Authorities in neighbouring Bangladesh were on alert. A state-run water development board official warned that five districts in the northern part of the country could be inundated with a rise in the level of the Teesta river, which enters Bangladesh downstream of Sikkim.
Prabhakar Rai, director of Sikkim’s State Disaster Management Authority, said bad weather was hampering rescue operations and described the situation as “slightly grim”.
“Due to bad weather conditions we cannot have air service towards the northern part of the state,” Rai said.
“Roads have been damaged at various places so communication is a big problem. Telephone communication disruption is also a problem in the upper reaches,” he said. Silt that had collected in houses along the river bed was also slowing rescue work. About 2,500 tourists are stuck in and around Chungthang town in Mangan district, about 100km north of the state capital Gangtok, but they are in safe places and will be evacuated by air when the weather improves, Rai said. An advisory from the state tourism department asked visitors planning trips to the scenic state to postpone travel and said those stuck in Mangan district would be evacuated from today subject to weather.
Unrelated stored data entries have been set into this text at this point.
Comparing methods with experiment: volume

### BaZn(BO3)F (P-6)
| source | value | notes |
|---|---|---|
| expt. | 13.59 Å³/atom | diffraction |
| r2SCAN | 13.61 Å³/atom | calculated |
| PBEsol | 13.42 Å³/atom | calculated |
| HSE06 | 13.7 Å³/atom | calculated |
| PET-MAD-S 1.6 (machine-learned potential) | 13.55 Å³/atom | calculated |
| PBE | 14.08 Å³/atom | calculated |

### Ce3InC (Pm-3m)
| source | value | notes |
|---|---|---|
| expt. | 26.87 Å³/atom | diffraction |
| r2SCAN+rVV10 | 25.18 Å³/atom | calculated |
| r2SCAN | 25.68 Å³/atom | calculated |

### C2H5AgN2O5 (P21/c)
| source | value | notes |
|---|---|---|
| expt. | 9.66 Å³/atom | 293 K, diffraction |
| r2SCAN+rVV10 | 9.05 Å³/atom | calculated |

### alpha-eucryptite (LiAlSiO4) (R3)
| source | value | notes |
|---|---|---|
| expt. | 11.38 Å³/atom | diffraction |
| r2SCAN | 11.21 Å³/atom | calculated |
| PBE0 | 11.25 Å³/atom | calculated |
| HSE06 | 11.26 Å³/atom | calculated |

### KW2O5(AsO4) (P212121)
| source | value | notes |
|---|---|---|
| expt. | 14.65 Å³/atom | 293 K, diffraction |
| r2SCAN | 14.87 Å³/atom | calculated |

### BaDy2PdO5 (P4/mbm)
| source | value | notes |
|---|---|---|
| expt. | 13.93 Å³/atom | diffraction |
| HSE06 | 13.73 Å³/atom | calculated |
| r2SCAN | 13.79 Å³/atom | calculated |

### C10H9BrClNO2 (P21)
| source | value | notes |
|---|---|---|
| expt. | 10.69 Å³/atom | 110 K, diffraction |
| r2SCAN+rVV10 | 10.34 Å³/atom | calculated |
| r2SCAN+rVV10+SOC | 10.34 Å³/atom | calculated |
| r2SCAN+D3(BJ) | 10.46 Å³/atom | calculated |
| rVV10 | 10.47 Å³/atom | calculated |
| PET-OMAD-S+D3(BJ) (machine-learned potential) | 10.06 Å³/atom | calculated |

### CaAg2Ge2 (I4/mmm)
| source | value | notes |
|---|---|---|
| expt. | 20.49 Å³/atom | diffraction |
| HSE06 | 20.62 Å³/atom | calculated |
| PBEsol | 19.84 Å³/atom | calculated |
| SevenNet-l3i5 (machine-learned potential) | 20.99 Å³/atom | calculated |
| r2SCAN | 20.37 Å³/atom | calculated |
| PET-OMAD-S (machine-learned potential) | 19.81 Å³/atom | calculated |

“All tourists stranded at Lachung and Lachen areas are safe and nothing adverse has so far been reported,” the advisory said, referring to the two rivers that join to form the Teesta in Chungthang. Video footage from the ANI news agency showed flood waters surging into built-up areas where several houses collapsed. Army bases and other facilities were damaged and vehicles submerged. Photos showed earth movers and rescue workers shovelling silt and mud to dig out military vehicles buried by the riverside. Satellite imagery showed that nearly two-third of the lake seems to have been drained. Sikkim, a small state of about 650,000 people which is wedged in the mountains between Nepal, Bhutan and China, was cut off from Siliguri in the neighbouring state of West Bengal as the main highway had collapsed.